Forgiveness. This can be an extremely difficult thing to do. When people wrong us we want the situation righted. We want justice for ourselves. We want them to get what is coming to them. Looking at someone who has done something terrible, saying we forgive them, and genuinely meaning it from the bottom of our hearts takes an incredible amount of love and compassion. However, it is not unheard of and indeed we hear it preached to us from multiple pulpits that we need to forgive others. But there is someone who we find it even harder to forgive who is never mentioned to us: Ourselves.

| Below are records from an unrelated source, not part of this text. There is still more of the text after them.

First-principles data

## Pd3Nb2S8 in P-3m1
B1WC results
calculated VBM–CBM gap: 1.98 eV

## Ba3Sc4O9 in R-3, no. 148
MACE-MPA-0 (machine-learned potential) results
G_VRH: 62.26 GPa
polycrystalline Young's modulus (Hill): 159.3 GPa
isotropic Poisson ratio (VRH): 0.279
longitudinal wave speed cL in a polycrystal: 6.285 km/s
transverse acoustic velocity vT in polycrystalline form: 3.480 km/s
elastic Debye temperature θD: 469.5 K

the gas-phase ligand exchange MoOCl4 + SiH2I2 → MoOCl3I + SiH2ClI | ωB97X-D3(BJ) | ΔS‡(298 K, 1 bar) relative to separated reactants on the singlet surface: -181.5 J/(mol K) | zero-point energy of the singlet transition state relative to the separated reactants: 2.9 kJ/mol
the gas-phase silylation Ni(CH2CHCH2)Cp + Si2H6 → Ni(SiH3)Cp + SiH3CH2CHCH2 | ωB97X-D3(BJ) | ΔS‡(298 K, 1 bar) from separated reactants on the triplet surface: -162.7 J/(mol K) | ZPE correction to ΔH‡ (triplet surface, relative to separated reactants): 6.1 kJ/mol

tetragonal CHN, at 2 GPa by r2SCAN+D4 => volume 10.8 Å³ per atom
Fe2P-type Pd$_{2}$Si, -0.75% uniaxial strain along [11-20] by HSE06 hybrid DFT => volume 14.0 Å³ per atom [observed: unstrained Pd2Si (P-62m): volume 13.94 Å³/atom (diffraction)]
Rh$_{3}$IrAl$_{4}$ [P4/mmm] by LAK => volume 13.6 Å³ per atom
ZnAl2O4 [Cmcm] by DFT (PBEsol) => volume 8.7 Å³ per atom [observed: ZnAl2O4 (Fd-3m): volume 9.46 Å³/atom (diffraction)]
Cs$_{2}$GeClBr$_{3}$ [Immm], -3% biaxial strain in the (001) plane by DFT (PBEsol) => volume 34.4 Å³ per atom
SrLaAgSe$_{3}$ [C2/m] by DFT (PBEsol) => volume 27.0 Å³ per atom
AlSe [Pnnm] by SevenNet-l3i5 (machine-learned potential) => volume 26.9 Å³ per atom
In$_{6}$GaSb$_{7}$ [R3] by DFT (PBEsol) => volume 33.7 Å³ per atom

First-principles data

Calculations on rhombohedral BiS2Sc (space group R-3m, #166) with Meep, on r²SCAN+rVV10 yield an extinction ratio of the wire-grid polariser at a wavelength of 248 nm of 22.8 dB and a wire-grid polarizer transmittance at 248 nm of 44 %.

We live in a culture that tells us everything is all about us. With that in mind you think it would always be easy to brush off our own mistakes and simply not care when we’ve done something wrong. Sometimes this is the case. Then there are those times that we know we’ve messed up. Royally messed up. Those times we hurt the ones we cared about most, those times we fell backwards and did the things we swore that we had given up and would never do again, those times we became exactly what we said we would never be. While we live in a culture that tells us everything is about us, it also tells us to set high standards and expectations for ourselves. When we listen to the world and set expectations of ourselves, even if they are commendable ones like being a perfect parent or succeeding at a job, forgiving ourselves when we fail to meet these expectations is downright close to impossible. We’ve set ourselves to live by the rules and standards of the world, and the nature of the world is to be unforgiving.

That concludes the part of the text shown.